→ **DIRECTIONS**: Write out, word for word, the first line of the data below and every line after it through the one containing "orthorhombic NbIrSi (Pnma, #62), r2SCAN".

####

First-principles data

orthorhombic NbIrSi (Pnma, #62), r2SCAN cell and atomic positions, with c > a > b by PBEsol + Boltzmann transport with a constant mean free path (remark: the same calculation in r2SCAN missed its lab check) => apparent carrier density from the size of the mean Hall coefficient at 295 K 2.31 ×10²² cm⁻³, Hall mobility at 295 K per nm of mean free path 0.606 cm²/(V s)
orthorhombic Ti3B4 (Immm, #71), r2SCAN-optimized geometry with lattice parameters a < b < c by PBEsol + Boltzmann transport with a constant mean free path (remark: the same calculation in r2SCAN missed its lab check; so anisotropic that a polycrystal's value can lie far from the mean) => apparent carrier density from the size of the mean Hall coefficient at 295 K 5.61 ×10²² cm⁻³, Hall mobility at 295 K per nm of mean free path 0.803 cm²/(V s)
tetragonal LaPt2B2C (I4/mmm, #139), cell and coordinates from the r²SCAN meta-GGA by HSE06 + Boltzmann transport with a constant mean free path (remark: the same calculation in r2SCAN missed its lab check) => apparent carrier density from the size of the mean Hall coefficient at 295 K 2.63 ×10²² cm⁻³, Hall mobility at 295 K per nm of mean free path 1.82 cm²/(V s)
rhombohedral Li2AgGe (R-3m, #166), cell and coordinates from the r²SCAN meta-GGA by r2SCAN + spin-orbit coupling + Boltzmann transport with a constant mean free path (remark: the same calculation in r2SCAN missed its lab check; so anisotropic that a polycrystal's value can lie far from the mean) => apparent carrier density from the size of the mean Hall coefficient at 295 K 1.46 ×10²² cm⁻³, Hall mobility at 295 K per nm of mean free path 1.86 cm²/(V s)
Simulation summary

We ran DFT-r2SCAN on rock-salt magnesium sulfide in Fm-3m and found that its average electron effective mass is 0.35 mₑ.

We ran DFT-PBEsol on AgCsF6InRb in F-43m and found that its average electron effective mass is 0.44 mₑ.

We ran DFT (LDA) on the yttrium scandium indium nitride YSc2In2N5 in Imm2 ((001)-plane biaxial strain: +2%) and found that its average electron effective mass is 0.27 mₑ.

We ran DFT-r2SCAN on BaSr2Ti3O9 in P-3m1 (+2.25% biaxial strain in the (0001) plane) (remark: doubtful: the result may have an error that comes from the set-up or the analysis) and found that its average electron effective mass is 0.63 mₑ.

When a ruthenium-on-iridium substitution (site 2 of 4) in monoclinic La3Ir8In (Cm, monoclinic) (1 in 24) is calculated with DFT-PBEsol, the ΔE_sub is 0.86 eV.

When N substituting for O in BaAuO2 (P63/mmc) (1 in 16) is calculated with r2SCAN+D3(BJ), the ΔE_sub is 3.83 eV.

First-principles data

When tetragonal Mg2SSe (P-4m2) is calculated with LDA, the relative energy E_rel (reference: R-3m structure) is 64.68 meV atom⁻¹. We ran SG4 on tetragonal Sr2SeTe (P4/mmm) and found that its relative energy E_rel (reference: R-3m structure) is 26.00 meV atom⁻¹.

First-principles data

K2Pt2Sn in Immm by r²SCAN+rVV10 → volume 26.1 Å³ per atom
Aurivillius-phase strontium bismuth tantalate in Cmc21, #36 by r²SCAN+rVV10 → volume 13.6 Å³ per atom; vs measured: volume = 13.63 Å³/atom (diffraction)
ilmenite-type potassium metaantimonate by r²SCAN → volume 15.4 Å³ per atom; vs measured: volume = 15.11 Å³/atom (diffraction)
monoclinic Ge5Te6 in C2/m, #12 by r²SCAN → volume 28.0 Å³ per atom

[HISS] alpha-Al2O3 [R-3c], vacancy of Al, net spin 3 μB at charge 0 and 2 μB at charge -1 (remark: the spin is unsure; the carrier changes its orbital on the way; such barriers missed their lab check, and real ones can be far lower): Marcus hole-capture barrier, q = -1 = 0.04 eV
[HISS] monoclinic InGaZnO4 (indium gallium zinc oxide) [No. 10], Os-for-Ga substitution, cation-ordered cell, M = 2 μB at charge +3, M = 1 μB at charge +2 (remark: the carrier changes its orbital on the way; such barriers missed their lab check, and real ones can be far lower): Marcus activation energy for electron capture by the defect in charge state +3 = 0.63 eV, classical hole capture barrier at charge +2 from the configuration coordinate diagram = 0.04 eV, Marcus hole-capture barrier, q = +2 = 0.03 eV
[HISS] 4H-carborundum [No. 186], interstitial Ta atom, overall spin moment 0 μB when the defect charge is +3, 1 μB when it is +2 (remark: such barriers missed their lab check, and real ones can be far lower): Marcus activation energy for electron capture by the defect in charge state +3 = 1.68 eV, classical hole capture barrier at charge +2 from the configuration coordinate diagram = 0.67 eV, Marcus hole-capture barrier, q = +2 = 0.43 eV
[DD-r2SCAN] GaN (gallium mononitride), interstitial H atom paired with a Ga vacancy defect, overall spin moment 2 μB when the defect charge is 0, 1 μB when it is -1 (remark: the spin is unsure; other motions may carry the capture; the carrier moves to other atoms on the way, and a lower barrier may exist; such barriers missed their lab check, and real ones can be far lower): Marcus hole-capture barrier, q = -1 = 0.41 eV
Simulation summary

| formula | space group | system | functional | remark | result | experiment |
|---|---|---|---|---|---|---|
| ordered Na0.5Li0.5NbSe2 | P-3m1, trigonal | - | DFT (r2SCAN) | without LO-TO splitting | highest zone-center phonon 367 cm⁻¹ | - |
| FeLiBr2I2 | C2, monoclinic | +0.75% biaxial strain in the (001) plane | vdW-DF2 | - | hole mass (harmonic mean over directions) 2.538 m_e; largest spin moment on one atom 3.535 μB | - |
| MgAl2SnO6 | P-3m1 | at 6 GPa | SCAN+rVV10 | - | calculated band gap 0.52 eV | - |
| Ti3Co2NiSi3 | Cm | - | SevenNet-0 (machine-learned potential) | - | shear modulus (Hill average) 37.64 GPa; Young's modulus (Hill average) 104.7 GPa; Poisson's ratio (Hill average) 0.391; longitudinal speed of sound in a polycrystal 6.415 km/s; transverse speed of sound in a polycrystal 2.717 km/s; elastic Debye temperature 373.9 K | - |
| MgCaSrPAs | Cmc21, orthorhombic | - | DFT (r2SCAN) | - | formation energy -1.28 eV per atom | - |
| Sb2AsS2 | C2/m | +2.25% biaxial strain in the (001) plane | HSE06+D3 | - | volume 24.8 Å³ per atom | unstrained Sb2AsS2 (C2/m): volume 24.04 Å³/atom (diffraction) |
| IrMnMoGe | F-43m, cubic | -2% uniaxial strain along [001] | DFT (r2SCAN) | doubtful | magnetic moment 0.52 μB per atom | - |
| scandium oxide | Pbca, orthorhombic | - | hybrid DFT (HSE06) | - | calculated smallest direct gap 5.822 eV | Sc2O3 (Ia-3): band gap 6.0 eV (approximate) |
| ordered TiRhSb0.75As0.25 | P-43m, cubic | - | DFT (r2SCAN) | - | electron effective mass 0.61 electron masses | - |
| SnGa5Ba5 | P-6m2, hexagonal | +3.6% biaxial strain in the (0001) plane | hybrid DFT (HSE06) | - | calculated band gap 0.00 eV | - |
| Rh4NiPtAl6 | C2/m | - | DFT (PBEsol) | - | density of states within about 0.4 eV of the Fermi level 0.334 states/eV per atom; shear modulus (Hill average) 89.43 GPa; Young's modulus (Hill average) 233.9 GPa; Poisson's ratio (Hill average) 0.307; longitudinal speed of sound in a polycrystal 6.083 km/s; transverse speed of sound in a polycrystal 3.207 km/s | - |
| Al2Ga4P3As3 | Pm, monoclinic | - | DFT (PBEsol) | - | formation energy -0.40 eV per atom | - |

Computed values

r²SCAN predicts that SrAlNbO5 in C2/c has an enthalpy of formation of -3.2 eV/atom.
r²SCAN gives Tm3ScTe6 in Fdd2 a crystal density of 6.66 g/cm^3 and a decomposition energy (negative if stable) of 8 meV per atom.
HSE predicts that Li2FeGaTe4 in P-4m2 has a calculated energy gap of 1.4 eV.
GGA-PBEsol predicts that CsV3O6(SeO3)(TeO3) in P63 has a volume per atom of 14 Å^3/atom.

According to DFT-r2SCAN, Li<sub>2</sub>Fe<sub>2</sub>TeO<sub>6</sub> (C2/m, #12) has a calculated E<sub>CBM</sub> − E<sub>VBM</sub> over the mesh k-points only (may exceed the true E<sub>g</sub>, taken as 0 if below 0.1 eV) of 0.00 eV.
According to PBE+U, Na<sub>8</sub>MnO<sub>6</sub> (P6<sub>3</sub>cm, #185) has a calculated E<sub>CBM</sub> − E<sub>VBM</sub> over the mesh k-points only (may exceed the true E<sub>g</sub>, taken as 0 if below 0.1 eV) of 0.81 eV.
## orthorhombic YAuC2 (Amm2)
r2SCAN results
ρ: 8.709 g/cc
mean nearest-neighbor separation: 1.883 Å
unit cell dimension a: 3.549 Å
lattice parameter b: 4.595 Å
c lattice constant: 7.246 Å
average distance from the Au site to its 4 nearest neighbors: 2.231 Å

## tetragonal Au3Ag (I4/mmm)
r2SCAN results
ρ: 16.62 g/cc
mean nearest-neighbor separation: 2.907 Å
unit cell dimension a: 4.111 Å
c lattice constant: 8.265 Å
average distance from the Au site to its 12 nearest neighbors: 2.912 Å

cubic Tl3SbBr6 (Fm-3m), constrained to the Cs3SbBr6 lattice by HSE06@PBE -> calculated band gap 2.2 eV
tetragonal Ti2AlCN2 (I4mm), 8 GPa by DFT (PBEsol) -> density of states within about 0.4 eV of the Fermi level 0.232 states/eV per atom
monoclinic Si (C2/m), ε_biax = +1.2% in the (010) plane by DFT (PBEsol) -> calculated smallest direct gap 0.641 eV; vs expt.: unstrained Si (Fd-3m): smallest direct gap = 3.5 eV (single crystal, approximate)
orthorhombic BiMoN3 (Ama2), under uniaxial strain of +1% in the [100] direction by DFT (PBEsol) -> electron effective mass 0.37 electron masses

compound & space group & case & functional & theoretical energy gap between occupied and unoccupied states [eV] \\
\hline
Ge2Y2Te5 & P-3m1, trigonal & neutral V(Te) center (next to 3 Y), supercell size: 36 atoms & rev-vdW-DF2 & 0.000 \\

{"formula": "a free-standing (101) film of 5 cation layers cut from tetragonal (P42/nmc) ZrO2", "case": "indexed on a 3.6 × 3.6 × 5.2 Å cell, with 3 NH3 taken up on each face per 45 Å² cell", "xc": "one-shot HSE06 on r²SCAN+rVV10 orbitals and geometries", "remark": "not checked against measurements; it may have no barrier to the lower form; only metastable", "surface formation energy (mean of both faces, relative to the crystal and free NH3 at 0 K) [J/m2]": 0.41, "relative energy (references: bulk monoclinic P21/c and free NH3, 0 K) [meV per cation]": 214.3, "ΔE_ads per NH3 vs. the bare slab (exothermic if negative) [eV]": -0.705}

####

→ **REPLY TO THE EXERCISE**:
First-principles data

orthorhombic NbIrSi (Pnma, #62), r2SCAN cell and atomic positions, with c > a > b by PBEsol + Boltzmann transport with a constant mean free path (remark: the same calculation in r2SCAN missed its lab check) => apparent carrier density from the size of the mean Hall coefficient at 295 K 2.31 ×10²² cm⁻³, Hall mobility at 295 K per nm of mean free path 0.606 cm²/(V s)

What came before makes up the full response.